I would say I expect better of Bill Moyers than this, but then, he's the one who made Joseph Campbell famous (Campbell was one of the emptiest suits among scholars):

True story: Speaking of an audience, I walked into the grocery store yesterday near my apartment. The stock manager sidled up to me in the bread section and said, “What a circus, what a circus,” referring obviously to the New York primary. I had hardly got the words—seriously, I had hardly got the words ‘Donald Trump’ out of my mouth before he interrupted me. “That Trump is something,” he said. “He tells it like it is. And he’s right, you know, both political parties have stacked the deck against guys like me.” Then he paused and he said, “But nobody pays any attention if I say it.” I mean, is that his stone-age brain speaking?

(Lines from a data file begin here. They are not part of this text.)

Computed values

With r2SCAN+rVV10, we obtain for a Ni2In3(0001)/BaSe3(100) stack a shortest interfacial contact distance of 2.46 Å and a dipole potential step across the interface of -1.43 eV.

With r2SCAN with HSE06 band edges, we obtain for Ca on SiGe(110) an n-type SBH of 0.62 eV and a p-type SBH of 0.42 eV.

Calculations on 1L-MoSSe/1L-WTe2 with r2SCAN+rVV10 yield a binding energy per unit area of 17.48 meV/Å^2, an interlayer distance of 3.738 Å and an interlayer dipole step of 0.036 eV.

Calculations on the a-Nb0.8Si0.2O2.4–GaP interface with r2SCAN with hybrid band edges (remark: a learned potential made the glass; this method failed its lab check) yield a conduction band step from GaP to Nb0.8Si0.2O2.4 of 0.018 eV and a valence band step from Nb0.8Si0.2O2.4 to GaP of 3.44 eV.

Calculations on a film of GaP(110) on CuAlS2(110), coincidence cell 3 with r2SCAN+rVV10 (remark: this method missed its lab check) yield a valence band step from CuAlS2 to GaP of 0.13 eV and a conduction band step from CuAlS2 to GaP of -0.35 eV.

Calculations on MoIr3 on ZnO(10-10) with r2SCAN with HSE06 band edges (remark: this method failed its lab check) yield an n-type SBH of 0.06 eV and a p-type SBH of 2.44 eV.

With r2SCAN+rVV10, we obtain for Cr(110) deposited on Zr-ended orthorhombic perovskite-type CaZrO3(010) an interfacial distance of 1.46 Å.

With DFT (r2SCAN), we obtain for the Ru3La–a-Al2O3 interface (remark: a learned potential made the glass; this method failed a lab check: effective work function on HfO₂) an EWF of 3.527 eV.

Calculations on Ta2AlC on 4H-SiC(0001) with r2SCAN with HSE06 band edges (remark: this method failed its lab check) yield an n-type SBH of 0.28 eV and a p-type SBH of 2.86 eV.

Calculations on Ru(0001) deposited on scheelite-type PbWO4(101) with r2SCAN+rVV10 yield an interfacial distance of 2.04 Å.

With r2SCAN+rVV10, we obtain for an As2Te3(001)/CaH2(001) stack a work of interfacial separation of 0.48 J/m2, a shortest interfacial contact distance of 1.65 Å and a dipole potential step across the interface of 0.79 eV.

Calculations on crystalline HfTaC2 on amorphous HfO2 with 2 O/nm² between them with r2SCAN with HSE06 band edges (remark: a learned potential made the glass; doubtful) yield a p-type SBH of 2.99 eV.

Calculations on Bi(0001) deposited on anti-rutile-type Ti2N(101) with r2SCAN+rVV10 yield a work of separation (WoS) of 1.80 J/m2, an equilibrium contact angle of 0 deg and an interfacial distance of 1.71 Å.

With r2SCAN+rVV10, we obtain for AgMg(110) deposited on ruthenium diboride-type OsB2(110) a work of separation (WoS) of 2.69 J/m2, a W_ad (capped at 2γ_metal) of 2.18 J/m2, an equilibrium contact angle of 0 deg and an interfacial distance of 1.94 Å.

With r2SCAN+rVV10, we obtain for a CuAlSe2(101)/K3Bi(10-10) stack a work of interfacial separation of 0.52 J/m2, a shortest interfacial contact distance of 2.70 Å and a dipole potential step across the interface of 1.96 eV.

Calculations on a TaB(001)/cubic C(111) stack with r2SCAN+rVV10 yield a shortest interfacial contact distance of 1.73 Å.

Calculations on Pb on GaAs(100) with DFT (r2SCAN) yield a specific interfacial energy of 0.59 J/m2.

Calculations on the a-Ga0.8Zn0.2O1.4–GaN interface with r2SCAN with hybrid band edges (remark: a learned potential made the glass) yield a valence band step from Ga0.8Zn0.2O1.4 to GaN of 1.326 eV.

Calculations on a Cd(0001)/Fe(111) stack with r2SCAN+rVV10 yield a work of interfacial separation of 2.39 J/m2, a shortest interfacial contact distance of 2.67 Å and a ΔΦ (Cd relative to Fe) of 0.17 eV.

With r2SCAN with HSE06 band edges, we obtain for the Pb3Nb–a-HfO2 interface (remark: a learned potential made the glass; doubtful) a p-type SBH of 3.896 eV.

Calculations on PbZrO3/BaZrO3 on PbZrO3(001) with a dielectric-dependent hybrid + SOC (remark: this method failed a lab check: barrier for electrons) yield a conduction band step from PbZrO3 to BaZrO3 of 0.748 eV.

With r2SCAN+rVV10 with HSE06 band edges, we obtain for monolayer HfSe2 on Ir(111) (remark: the sheet didn't stay whole; this method failed a lab check: a barrier's change between two contacts, against spectra) an n-type SBH of 0.552 eV and a p-type SBH of 0.584 eV.

With r2SCAN+rVV10, we obtain for a CuCl(110)/CuGaS2(110) stack a work of separation (WoS) of 0.80 J/m2, a shortest interfacial contact distance of 2.17 Å and a potential energy step across the interfacial dipole layer of -0.14 eV.

Calculations on WIr3 on Ga2AsSb(001) with DFT (r2SCAN) yield a specific interfacial energy of 1.05 J/m2.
{"formula": "IGZO (InGaZnO4)", "sg": "P2/m", "case": "substitutional Li on the Zn site neighboring substitutional N on the O site, Ga and Zn ordered in rows, charge +3, C1 symmetry, local vibrational mode: the highest of 3 found about its light atoms", "xc": "DFT (r2SCAN)", "remark": "further local modes may be missing", "share of the mode's kinetic energy (on the defect's N)": 0.56, "share of the mode's kinetic energy (on an O 1.33 Å from the defect's N)": 0.34, "share of the mode's kinetic energy (on an O 1.40 Å from the defect's N)": 0.08}
{"formula": "amorphous HfO2 with a surface OH density of 6.7 nm⁻²", "case": "N atom (bonded to 2 C, and to Hf of the surface) of intact adsorbed imidazole, surface coverage 0.84 nm⁻²", "xc": "r²SCAN ΔSCF on r²SCAN+rVV10 geometries", "remark": "its lab check passed, but had no case like this; one small patch, and a learned potential made the glass", "core-level N 1s binding energy (from the vacuum level of the adsorbate-free surface, calibrated to one measured line) [eV]": 404.02}
{"formula": "regular O atom near the interface of amorphous Al2O3 on ZnO(11-20)", "case": "1.7 Å into the amorphous Al2O3 from interface 1, total charge +1, reaction: O-H → H on another O, sought towards the channel's middle", "xc": "HISS", "remark": "one path at one site in one model; not checked against measurements", "forward barrier [eV]": 0.26, "reverse barrier [eV]": 0.12, "reaction energy (final less initial state) [eV]": 0.14}
{"formula": "benzotriazole adsorbed on Ru(0001), with a quarter layer of O in hcp hollows (2×2)", "case": "coverage 0.99 per nm², intact", "xc": "vdW-DF2", "remark": "not checked against measurements", "adsorption energy (negative if bound) [eV]": -1.08}
{"formula": "amorphous SiO2 surface with 4.1 OH groups per square nanometer", "case": "reaction O-H* + AlMe3 → O-AlMe2* + CH4 (first ligand exchange), in-plane supercell area of 1.45 nm²", "xc": "transition-state theory on HSE06-D3(BJ)//r²SCAN+rVV10 with a CCSD(T) cluster correction", "remark": "r2SCAN+rVV10 missed its lab check on barriers; one patch of a glass that a learned potential made", "log10 of the rate constant of crossing the barrier in s⁻¹ (from the adsorbed state, 100 °C)": 9.4, "log10 of the rate constant of crossing the barrier in s⁻¹ (from the adsorbed state, 200 °C)": 10.2, "log10 of the rate constant of crossing the barrier in s⁻¹ (from the adsorbed state, 300 °C)": 10.6, "log10 of the rate constant of crossing the barrier in s⁻¹ (from the adsorbed state, 400 °C)": 11.0}
{"formula": "silicon (Si)", "case": "substitutional Zn atom, spin magnetic moments of 1 and 0 μB in charge states -1 and -2, respectively", "xc": "hybrid DFT (HSE06)", "remark": "the carrier changes its orbital on the way; this level is far from its measurements; such barriers missed their lab check, and real ones can be far lower", "classical capture barrier from the configuration-coordinate curves (electron capture at charge -1) [eV]": 0.14, "Marcus capture barrier (electron capture at charge -1) [eV]": 0.21, "Marcus capture barrier (hole capture at charge -2) [eV]": 0.43}
{"formula": "cleavage of the Ge-H bond in GeH(GeH3)2-H (Ge cluster model) by aqueous HF2⁻", "case": "microsolvated by 6 additional H2O, c(etchant) = 1 mol/L, direct path without an adduct", "xc": "ωB97M-V/C-PCM//B3LYP-D4", "remark": "this method missed its lab check", "Gibbs energy of the reactant complex relative to the separated reactants (25 °C) [kJ/mol]": 39.4, "Gibbs energy of the transition state relative to the separated reactants (Ge-F forms, Ge-H breaks and H transfer, 25 °C) [kJ/mol]": 143.6, "Gibbs energy of the product complex relative to the separated reactants (25 °C) [kJ/mol]": 24.5}
{"formula": "vacuum-separated Hf0.5Zr0.5O2 (011) slab containing 8 cation planes and constructed from the non-centrosymmetric orthorhombic structure (space group Pca2_1)", "case": "polar axis c, Hf and Zr in alternate planes, with 2 × (F⁻ added on the positive face and O replaced by F on the negative face) per 37 Å² cell, faces named by its polarization as cut", "xc": "HSE06 on r²SCAN+rVV10 geometries", "remark": "not checked against measurements; the film left that phase as it relaxed, and what it became depends on the search; the k-mesh can miss a band edge", "ionisation energy (polarization's positive face) [eV]": 6.74, "ionisation energy (polarization's negative face) [eV]": 6.74, "electron affinity (polarization's positive face) [eV]": 1.51, "electron affinity (polarization's negative face) [eV]": 1.52, "calculated band gap (counting any surface states) [eV]": 5.22}
{"formula": "pristine TiN(100)", "case": "H2 adsorbed on a full inhibitor layer of ethanol (bound by EtOH → C2H5O* + ½ H2; 6.7 per nm²), 1.78 nm² periodic slab, gas held at 10 Pa", "xc": "transition-state theory on rev-vdW-DF2//r²SCAN+rVV10", "remark": "r2SCAN+rVV10 missed its lab check on layers' densities and losses", "log10 of the equilibrium fractional coverage by the intact molecule, ignoring reactions (250 °C)": -11.3}
{"formula": "a single Mo adatom on one layer of pseudomorphic Pd on Mo(110)", "xc": "r²SCAN+rVV10", "remark": "functionals disagree on its spin; the added element's arrangement is assumed", "energy change on exchange with a surface atom [eV]": -1.836}
{"formula": "the gas-phase dissociation GeCl3(OEt)⁺ → GeCl3 + OEt⁺ (rearranged)", "xc": "ωB97M-V//ωB97X-D3(BJ)", "remark": "not checked against measurements; the ion is at best metastable", "dissociation energy at 0 K [eV]": -0.20}
{"formula": "gas-phase reaction ReCl3 → ReCl2 + Cl", "xc": "a collision-limit estimate on r²SCAN-D4//PBE0-D3(BJ)", "remark": "not checked against measurements; a ground state's spin is unsure", "log10 of an upper bound on the high-pressure rate constant in s⁻¹ (200 °C)": -21.3, "log10 of an upper bound on the high-pressure rate constant in s⁻¹ (300 °C)": -14.9, "log10 of an upper bound on the high-pressure rate constant in s⁻¹ (400 °C)": -10.4}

crystal, space group, functional, result, expt.
SnSi3O8, Cmmm, DFT (r2SCAN), volumetric mass density 5.194 g/cm³; mean nearest-neighbour distance 1.805 Å; unit-cell parameter a 6.021 Å; unit cell dimension b 6.212 Å; unit-cell parameter c 5.657 Å; ⟨d⟩ from the Sn site to its 6 NNs 2.003 Å, -
WC-type ZrS, P-6m2, DFT (r2SCAN), volumetric mass density 5.717 g/cm³; mean nearest-neighbour distance 2.641 Å; unit-cell parameter a 3.457 Å; unit-cell parameter c 3.460 Å; ⟨d⟩ from the S site to its 6 NNs 2.641 Å, "a = 3.446, c = 3.445 Å (powder)"
Ag2LiSb, "P63/mmc, No. 194", DFT (r2SCAN), volumetric mass density 7.041 g/cm³; mean nearest-neighbour distance 2.757 Å; unit-cell parameter a 4.732 Å; unit-cell parameter c 8.377 Å; avg. distance from Ag to its 11 NNs 3.018 Å, -
LuAl, Pm-3m, DFT (r2SCAN), volumetric mass density 7.831 g/cm³; mean nearest-neighbour distance 3.030 Å; unit-cell parameter a 3.499 Å; ⟨d⟩ from the Lu site to its 8 NNs 3.030 Å, -
Pt2RhZn, "Pmm2, No. 25", DFT (r2SCAN), volumetric mass density 16.01 g/cm³; mean nearest-neighbour distance 2.686 Å; unit-cell parameter a 2.762 Å; unit cell dimension b 3.801 Å; unit-cell parameter c 5.518 Å; ⟨d⟩ from the Rh site to its 12 NNs 2.726 Å, -
Sc2HfPd, "P4/mmm, No. 123", DFT (r2SCAN), volumetric mass density 7.625 g/cm³; mean nearest-neighbour distance 2.922 Å; unit-cell parameter a 3.285 Å; unit-cell parameter c 7.562 Å; ⟨d⟩ from the Pd site to its 12 NNs 2.990 Å, -
IrZnCuGa, "F-43m, No. 216", DFT (r2SCAN), volumetric mass density 12.10 g/cm³; mean nearest-neighbour distance 2.592 Å; unit-cell parameter a 5.987 Å; ⟨d⟩ from the Zn site to its 8 NNs 2.592 Å, -
LaTiPd2, "P4/mmm, No. 123", DFT (r2SCAN), volumetric mass density 8.487 g/cm³; mean nearest-neighbour distance 2.822 Å; unit-cell parameter a 3.227 Å; unit-cell parameter c 7.508 Å; ⟨d⟩ from the Ti site to its 8 NNs 2.687 Å, -
NbTaCo, "Imma, No. 74", DFT (r2SCAN), volumetric mass density 11.81 g/cm³; mean nearest-neighbour distance 2.639 Å; unit-cell parameter a 5.115 Å; unit cell dimension b 5.313 Å; unit-cell parameter c 6.889 Å; ⟨d⟩ from the Co site to its 6 NNs 2.534 Å, -
SnGe3O4, "I4mm, No. 107", r2SCAN+rVV10, volumetric mass density 5.703 g/cm³; mean nearest-neighbour distance 2.066 Å; unit-cell parameter a 5.102 Å; unit-cell parameter c 8.964 Å; avg. distance from Sn to its 4 NNs 2.215 Å; avg. distance from Ge to its 4 NNs 2.054 Å, -
TiNb2AlC2, "P63/mmc, No. 194", DFT (r2SCAN), volumetric mass density 6.028 g/cm³; mean nearest-neighbour distance 2.282 Å; unit-cell parameter a 3.097 Å; unit-cell parameter c 18.89 Å; ⟨d⟩ from the Nb site to its 3 NNs 2.157 Å, -
Mg2La4TlGaN2, "I4/mmm, No. 139", DFT (r2SCAN), volumetric mass density 6.432 g/cm³; mean nearest-neighbour distance 2.590 Å; unit-cell parameter a 7.285 Å; unit-cell parameter c 8.818 Å; avg. distance from Tl to its 12 NNs 3.474 Å; avg. distance from Ga to its 12 NNs 3.474 Å, -
AgLaPtAu, "R3m, No. 160", DFT (r2SCAN), volumetric mass density 11.87 g/cm³; mean nearest-neighbour distance 2.850 Å; unit-cell parameter a 4.646 Å; unit-cell parameter c 14.35 Å; ⟨d⟩ from the Ag site to its 6 NNs 2.779 Å, -
BiIn, "P4/mmm, No. 123", DFT (PBEsol), volumetric mass density 9.358 g/cm³; mean nearest-neighbour distance 3.331 Å; unit-cell parameter a 3.331 Å; unit-cell parameter c 5.178 Å; ⟨d⟩ from the Bi site to its 10 NNs 3.433 Å, -
MgHgZn3S5, "R3m, No. 160", DFT (r2SCAN), volumetric mass density 4.514 g/cm³; mean nearest-neighbour distance 2.366 Å; unit-cell parameter a 3.909 Å; unit-cell parameter c 48.48 Å; ⟨d⟩ from the Mg site to its 4 NNs 2.426 Å, -
Rb3InP2, "Ibam, No. 72", DFT (r2SCAN), volumetric mass density 3.457 g/cm³; mean nearest-neighbour distance 3.016 Å; unit-cell parameter a 8.010 Å; unit cell dimension b 14.98 Å; unit-cell parameter c 6.939 Å; average first-shell bond length around the Rb site 3.648 Å, -
Li2BaSrSb2, "P-3m1, No. 164", DFT (r2SCAN), volumetric mass density 4.443 g/cm³; mean nearest-neighbour distance 3.052 Å; unit-cell parameter a 4.867 Å; unit-cell parameter c 8.789 Å; ⟨d⟩ from the Sr site to its 12 NNs 3.453 Å, -
defect chalcopyrite zinc aluminum telluride, -, DFT (PBEsol), volumetric mass density 4.986 g/cm³; mean nearest-neighbour distance 2.638 Å; unit-cell parameter a 5.966 Å; unit-cell parameter c 11.79 Å; ⟨d⟩ from the Zn site to its 4 NNs 2.647 Å, "density 4.95 g/cm³ (defect chalcopyrite (uncertain)), a = 5.904, c = 12.05 Å (defect chalcopyrite, 298 K, structure assignment uncertain)"
lithium indium disulfide (LiInS2), "P-3m1, No. 164", hybrid DFT (HSE06), volumetric mass density 4.112 g/cm³; mean nearest-neighbour distance 2.642 Å; unit-cell parameter a 3.722 Å; unit-cell parameter c 6.257 Å; ⟨d⟩ from the In site to its 6 NNs 2.625 Å, "LiInS2 (Pna21): density 3.52 g/cm³ (single crystal, as-grown, yellowish)"
BaSr3Ga4Si4, "P-6m2, No. 187", DFT (r2SCAN), volumetric mass density 4.443 g/cm³; mean nearest-neighbour distance 2.746 Å; unit-cell parameter a 8.391 Å; unit-cell parameter c 4.851 Å; avg. distance from Sr to its 12 NNs 3.424 Å; avg. distance from Ba to its 12 NNs 3.439 Å, -
Nb4AuC2S, P-6m2, DFT (r2SCAN), volumetric mass density 9.017 g/cm³; mean nearest-neighbour distance 2.327 Å; unit-cell parameter a 3.268 Å; unit-cell parameter c 12.44 Å; ⟨d⟩ from the Nb site to its 3 NNs 2.198 Å, -
Si3Se4, "Pbam, No. 55", DFT (PBEsol), volumetric mass density 4.695 g/cm³; mean nearest-neighbour distance 2.548 Å; unit-cell parameter a 7.525 Å; unit cell dimension b 10.43 Å; unit-cell parameter c 3.608 Å; average first-shell bond length around the Si site 2.691 Å, -
L21 MnRh2Sn, -, DFT (r2SCAN), volumetric mass density 10.31 g/cm³; mean nearest-neighbour distance 2.708 Å; unit-cell parameter a 6.253 Å; ⟨d⟩ from the Sn site to its 8 NNs 2.708 Å, "a = 6.252 Å (L21, 298 K)"
SrAg2PbGe, "Imm2, No. 44", DFT (r2SCAN), volumetric mass density 7.935 g/cm³; mean nearest-neighbour distance 2.822 Å; unit-cell parameter a 4.346 Å; unit cell dimension b 4.602 Å; unit-cell parameter c 12.20 Å; ⟨d⟩ from the Pb site to its 4 NNs 2.857 Å, -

Shenkman: That is his stone-age brain speaking. So the stone-age brain is the brain that developed during the Pleistocene. The Pleistocene is the long ice age, it lasted two and a half million years, and that’s when the human brain was mainly evolving. We’re still evolving as human beings. We haven’t stopped evolving, we’re continuing to evolve. But it was during that period that we mainly evolved. And we evolved to address the problems of hunter-gatherers who lived during that period.
Uh, no:

"These findings suggest new ways of thinking about learning," Miller said. "They suggest that new learning isn't simply the smarter bits of our brain such as the cortex 'figuring things out.' Instead, we should think of learning as interaction between our primitive brain structures and our more advanced cortex. In other words, primitive brain structures might be the engine driving even our most advanced high-level, intelligent learning abilities," he said.

The cortex--the "thinking" part of the brain--is highly developed in humans. This is especially true for the prefrontal cortex. Common wisdom suggests that when we learn new things, the prefrontal cortex figures things out first. Then, as our behaviors become familiar and habitual, the more primitive, subcortical basal ganglia take over so that the now-familiar routines can be run off automatically and occupy less of our thoughts.

"What we found was evidence for something very different," Pasupathy said. "We found that as monkeys learn new, simple rules--associations analogous to 'stop at red, go at green'--the striatum of the basal ganglia shows evidence of learning much sooner and faster than the prefrontal cortex. But, an interesting wrinkle is that the the monkeys' behavior improved at a slow rate, similar to that of the slower changes inprefrontal cortex."

This suggests that while the basal ganglia "learn" first, their output forces the prefrontal cortex to change, albeit at a slower rate. 
One patch of ice doth not a winter make, nor a single study a solid conclusion.  But Carl Sagan saddled us with this idea of a "reptile brain," and it always was little more than 19th century phrenology in another guise.  As Stephen Jay Gould explained in his most important popular science work, we spent much of the 19th century deciding who was smart and who wasn't based on how we described the brain.

And we're still doing it.  Now it explains why people don't support our preferred political candidate, but it's the same baseless argument as studies of skull size and capacity, and close-set eyes and "low brows." You don't even need the summation of a study to recognize the flaws in Shenkman's reasoning.  "Primitive" is still being used to mean "NOK" long after science has abandoned that meaning in favor of more narrow and accurate meanings.  Even discussing the "reptile brain" as a thing is simply perpetuating 19th century racism.

All that's missing is to describe Trump supporters as dirty, unkempt, and unsanitary.